As the paper focus on the various and conflicting resolutions by those 18th Century probabilists, reaching the solution [for Paul to win]

\dfrac{2828ac+2834bc+2838ad+2828bd}{13\cdot 17\cdot 25 \cdot(a+b+c+d)}

“where a is Paul’s probability of switching with seven, b is Paul’s probability of holding the seven, c is Pierre’s probability of switching with an eight, and d is Pierre’s probability of holding on to an eight”
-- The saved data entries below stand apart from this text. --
{"formula": "Co3 Cu3 Ni1 Zn1", "sg": "P-6m2, hexagonal", "case": "at 4 GPa", "xc": "PW91", "calculated band gap [eV]": 0.00}
{"formula": "CdHgIn2Al2O8", "sg": "Pm", "xc": "PBE", "shortest distance from In to its first shell of neighbours [Å]": 2.181, "longest distance from In to its first shell of neighbours [Å]": 2.249}
{"formula": "ZrMoPBr", "sg": "Pmm2", "xc": "optB88-vdW", "density of states within about 0.2 eV of the Fermi level [states/eV per atom]": 0.366, "mean Fermi velocity [10⁵ m/s]": 4.302}
{"formula": "GaSb", "sg": "P4/mmm", "case": "on the lattice of AlSb", "xc": "PBE", "density of states within about 0.2 eV of the Fermi level [states/eV per atom]": 0.529, "mean Fermi velocity [10⁵ m/s]": 12.61}
{"formula": "C1 Ga1 Ru3", "sg": "Pm-3m, cubic", "xc": "PET-OMat-S (machine-learned potential)", "longitudinal speed of sound in a polycrystal [km/s]": 6.505, "transverse speed of sound in a polycrystal [km/s]": 3.654, "elastic Debye temperature [K]": 515.1}
{"formula": "Hf1 N6 Ti5", "sg": "P2/m, monoclinic", "case": "biaxially strained by -3.6% in the (001) plane, cell otherwise fixed", "xc": "PBEsol", "density of states within about 0.4 eV of the Fermi level [states/eV per atom]": 0.354, "energy relative to the unstrained cell [meV/atom]": 58.91, "mean in-plane stress, positive in tension [GPa]": -29.02}
{"formula": "6H-zinc selenide", "case": "uniaxial strain ε = +1.5% along [1-100]", "xc": "RPBE", "hole mass (harmonic mean over directions) [m_e]": 0.267, "observed": "unstrained ZnSe (F-43m): hole mass 0.6 m_e (density-of-states)"}
{"formula": "PdNiSi", "sg": "P-62m", "case": "+3% uniaxial strain along [0001]", "xc": "PBEsol", "mean transverse strain [%]": -1.267}
{"formula": "Al1 B1 N1 P1", "sg": "P-6m2, hexagonal", "case": "[1-100], [11-20] shear strain component = +3%", "xc": "PET-MAD-S 1.6+D3(BJ) (machine-learned potential)", "remark": "without LO-TO splitting", "top optical phonon [cm⁻¹]": 1052}
{"formula": "Hf1 N2 Zr1", "sg": "P4/mmm, tetragonal", "xc": "PBE", "remark": "without LO-TO splitting", "top optical phonon [cm⁻¹]": 495}
{"formula": "Ag1 Bi1 Br5 Cs2 I1", "sg": "I4mm, tetragonal", "case": "at 6 GPa", "xc": "PBEsol", "mean electron mass [electron masses]": 0.26}
{"formula": "Al2 C3 Hf5", "sg": "R-3m, rhombohedral", "xc": "PBE", "lattice constant a [Å]": 3.283, "lattice constant c [Å]": 51.12, "density [g/cm³]": 10.25, "mean distance to the nearest neighbour [Å]": 2.411}
{"formula": "Cr3 Si4 V1", "sg": "R3, rhombohedral", "case": "under biaxial strain of +0.8% in the (0001) plane", "xc": "LDA", "volume [Å³ per atom]": 11.9}
{"formula": "As2 In5 P1 Sb2", "sg": "R3m, rhombohedral", "xc": "revTPSS", "remark": "doubtful: it includes the strain energy of another functional's geometry", "energy of formation [eV per atom]": -0.08}
{"formula": "F2 Mo1 N2 W1", "sg": "P-6m2, hexagonal", "xc": "vdW-DF-cx", "density of states within about 0.2 eV of the Fermi level [states/eV per atom]": 1.224}
{"formula": "Al3 Pd4 Sn1", "sg": "R3, rhombohedral", "xc": "r²SCAN", "density [g/cm³]": 8.420, "mean distance to the nearest neighbour [Å]": 2.588, "lattice constant a [Å]": 7.005, "lattice constant c [Å]": 8.707, "mean distance from the Sn site to its 13 nearest neighbours [Å]": 2.884}
{"formula": "W3VO8", "sg": "Cmmm", "xc": "PBE", "remark": "doubtful", "density of states within about 0.4 eV of the Fermi level [states/eV per atom]": 0.449}
{"formula": "K1 La1 Te2", "sg": "R-3m, rhombohedral", "xc": "PBE", "volume [Å³ per atom]": 39.7, "observed": "volume 38.36 Å³/atom (diffraction)"}
{"formula": "Br1 Cl1 Li2", "sg": "P3m1, trigonal", "case": "under biaxial strain of +1% in the (0001) plane", "xc": "PBEsol", "volume [Å³ per atom]": 22.5}
{"formula": "cubic strontium fluoride", "xc": "PBEsol", "static permittivity": 7.1, "observed": "static permittivity 6.5 (fluorite, 298 K)"}
{"formula": "PZT 50/50", "sg": "P4/mmm, tetragonal", "xc": "MACE-MPA-0 (machine-learned potential)", "remark": "without LO-TO splitting", "top optical phonon [cm⁻¹]": 716}
{"formula": "Bi2S3", "sg": "R-3m", "case": "-1.5% biaxial strain in the (0001) plane", "xc": "LDA", "calculated band gap [eV]": 0.69, "observed": "unstrained Bi2S3 (Pnma): band gap 1.3 eV (298 K)"}
{"formula": "Al1 Co1 N2 Ti4", "sg": "P-6m2, hexagonal", "case": "at 1.5 GPa", "xc": "r²SCAN", "volume [Å³ per atom]": 12.2}
{"formula": "ScF3", "sg": "R-3c", "xc": "r²SCAN", "density [g/cm³]": 2.587, "mean distance to the nearest neighbour [Å]": 2.022, "lattice constant c [Å]": 14.01, "mean distance from the Sc site to its 6 nearest neighbours [Å]": 2.022, "observed": "density 2.62 g/cm³"}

[which sounds amazing for the time, circa 1713!], where I do not see how a+b or c+d are different from 1,  I ran a small R code to check the probability that Paul wins if he switches when there are more larger than smaller values in the remaining cards and Pierre adopts the same strategy if Paul did not switch:

cards=rep(1:13,4)
win=0
T=10^6
for (t in 1:T){
deal=sample(cards,2)
#Alice has deal[1]
switch=0
rest=cards[-deal[1]]
if ((deal[2]<13)&(sum(rest<=deal[1])<sum(rest>=deal[1]))){
 switch=deal[2];deal[2]=deal[1];deal[1]=switch}
#Bob's turn
if (switch>0){
  rest=cards[-deal]
  if (deal[2]<deal[1]){ #sure loss worse than random one
    draw=sample(rest,1)
    if (draw<13) deal[2]=draw}
}else{
  rest=cards[-deal[2]]
  if (sum(rest<=deal[2])<sum(rest>=deal[2])){
   draw=sample(rest,1)
   if (draw<13) deal[2]=draw}}
win=win+(deal[2]>=deal[1])
}
1-win/T

Returning a winning probability of 0.5128 [at the first try] for Paul. However, this is not necessarily the optimal strategy for either Paul or Pierre!